Hi, any thoughts? Seems like a clear MRE, but it’s been 5 days and no response. Thanks.

@pseudotensor The current CUDA version is doing the correct thing, it can handle categorical features normally. The only problem is current implementation only do histogram construction on GPU, so the GPU utilization can be low.

Supporting of categorical features is not added yet in our first part of new CUDA version #4630, but will be added later.

were you able to check with above two .csv files for X and y

I was not. If you’re subscribed to this issue, you’ll be notified when someone picks this up or has new information to share.

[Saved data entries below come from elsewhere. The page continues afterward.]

A fitted model's guesses:

- LaPd3Ge (space group Cmcm), (011) surface: ML-r2SCAN meta-GGA E_vac − EF 3.69 eV
- Sr2AuP2 (space group C2/m), (001)-oriented surface: ML-r²SCAN+rVV10 E_vac − EF 2.77 eV
- R-3 ZnPdF6(01-12) on Pmc21 AlInN2(100) [wurtzite (11-20)]: ML-r²SCAN+rVV10 with HSE06 band edges ΔEv (film relative to the substrate) -2.15 eV
- 47.7Al2O3-32.4Bi2O3-19.8TiO2 glass (mol%): ML-r²SCAN+rVV10 (remark: a learned potential made the glass) energy of formation -2.55 eV per atom
- CuMg2AsTe2 (space group Cmc21), (010)-oriented surface, from the bulk band edges: ML-HSE06 hybrid DFT ionization potential (IP) 5.48 eV
- orthorhombic LaGaO3(110)/tetragonal HgCdTe2(100) [zincblende (110)] interface: ML-r²SCAN+rVV10 (remark: this method failed a lab check) ideal work of separation 0.54 J/m^2
- a-Al0.38Si0.32Ge0.3O1.81: ML-r²SCAN+rVV10 (remark: a learned potential made the glass) mass density (ρ) 3.03 g cm⁻³
- In8As7P (space group F-43m), arsenic-site carbon, growth conditions giving the lowest defect formation energy: ML-r²SCAN+rVV10 with HSE06 band edges (remark: further charges may be stable) formation energy (EF = Eg/2) 2.59 eV
- NbV6W5 (space group Immm): ML-r2SCAN meta-GGA bare plasma frequency ωpl 6.78 eV
- Ca2MgNi4Al3 (space group P-4m2): ML-r2SCAN meta-GGA bare plasma frequency ωpl 4.61 eV
- a-B0.64Al0.36O1.5: ML-r2SCAN meta-GGA (remark: a learned potential made the glass) zero-frequency dielectric constant 4.91
- Mo3SnO8 (space group P2): ML-r2SCAN meta-GGA average LTC at 300 K excluding isotope scattering, from r2SCAN Boltzmann transport calculations 16.8 W/mK
- Cs4Bi3 (space group I-43d): ML-r2SCAN meta-GGA heat of formation -0.49 eV per atom
- Sr2ZnSe3 (space group Pnma), selenium-site iodine, growth conditions giving the lowest defect formation energy: ML-r²SCAN with HSE06 band edges (remark: further charges may be stable) formation energy (EF = Eg/2) 0.50 eV
- BiSb3O6 (space group P21), antimony-site carbon: ML-HSE06 hybrid DFT (remark: further charges may be stable) acceptor ionization energy (0/−1) 1.38 eV
- R-3m RbSmS2(0001) on P-4m2 AlInP2(112) [zincblende (110)]: ML-r²SCAN+rVV10 with HSE06 band edges (remark: 4f levels left out) ΔEv (film relative to the substrate) 1.52 eV
- AgGaAlP5 (space group I-4), (210)-oriented surface, from the bulk band edges: ML-HSE06 hybrid DFT ionization potential (IP) 5.74 eV
- SnSe2 (space group P-3m1), (0001)-oriented surface: ML-r²SCAN+rVV10 surface energy γ 0.15 J/m^2
- Cs2NpSe3 (space group C2/m): ML-r²SCAN+rVV10 electron effective mass m* 12.6 mₑ
- RbBaBi (space group Pnma), (001)-oriented surface: ML-r²SCAN+rVV10 surface energy γ 0.42 J/m^2
- C20H32MnTi6O12 (space group Pc): ML-r²SCAN+rVV10 electron effective mass m* 20.0 mₑ
- NaBe4N3 (space group Cmcm): ML-r2SCAN meta-GGA electron effective mass m* 0.49 mₑ
- R-3m SrCN2(01-12) on Pnnm RuSb2(010): ML-r²SCAN+rVV10 with HSE06 band edges ΔEv (film relative to the substrate) -1.33 eV
- Cs3Mg2CdCl9 (space group P-3m1): ML-r²SCAN+rVV10 electron effective mass m* 0.43 mₑ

Here’s another minimal repro, in case helps

lgb.bin257.pkl.zip

import pickle
import lightgbm as lgb
print(lgb.__version__)

from lightgbm.sklearn import LGBMRegressor
with open("lgb.bin257.pkl", "rb") as f:
    X, y = pickle.load(f)
    model = LGBMRegressor(max_bin=252, device_type='gpu')
    model.fit(X, y)
    print("OK1")

    model = LGBMRegressor(max_bin=253, device_type='gpu')
    model.fit(X, y)
    print("OK2")

first one passes, second one fails, not sure where 257 comes from:

3.2.1.99
OK1
[LightGBM] [Fatal] bin size 257 cannot run on GPU
Traceback (most recent call last):
  File "/nfs4/lgb_prefit_1c95733f-58d6-4a61-969f-b2331e03e895.py", line 13, in <module>
    model.fit(X, y)
  File "/home/arno/minicondadai_py38/lib/python3.8/site-packages/lightgbm/sklearn.py", line 851, in fit
    super().fit(X, y, sample_weight=sample_weight, init_score=init_score,
  File "/home/arno/minicondadai_py38/lib/python3.8/site-packages/lightgbm/sklearn.py", line 714, in fit
    self._Booster = train(params, train_set,
  File "/home/arno/minicondadai_py38/lib/python3.8/site-packages/lightgbm/engine.py", line 260, in train
    booster = Booster(params=params, train_set=train_set)
  File "/home/arno/minicondadai_py38/lib/python3.8/site-packages/lightgbm/basic.py", line 2537, in __init__
    _safe_call(_LIB.LGBM_BoosterCreate(
  File "/home/arno/minicondadai_py38/lib/python3.8/site-packages/lightgbm/basic.py", line 125, in _safe_call
    raise LightGBMError(_LIB.LGBM_GetLastError().decode('utf-8'))
lightgbm.basic.LightGBMError: bin size 257 cannot run on GPU

Process finished with exit code 1

I think the old GPU/CUDA version will be abandoned. also cc @shiyu1994 to follow up on this issue.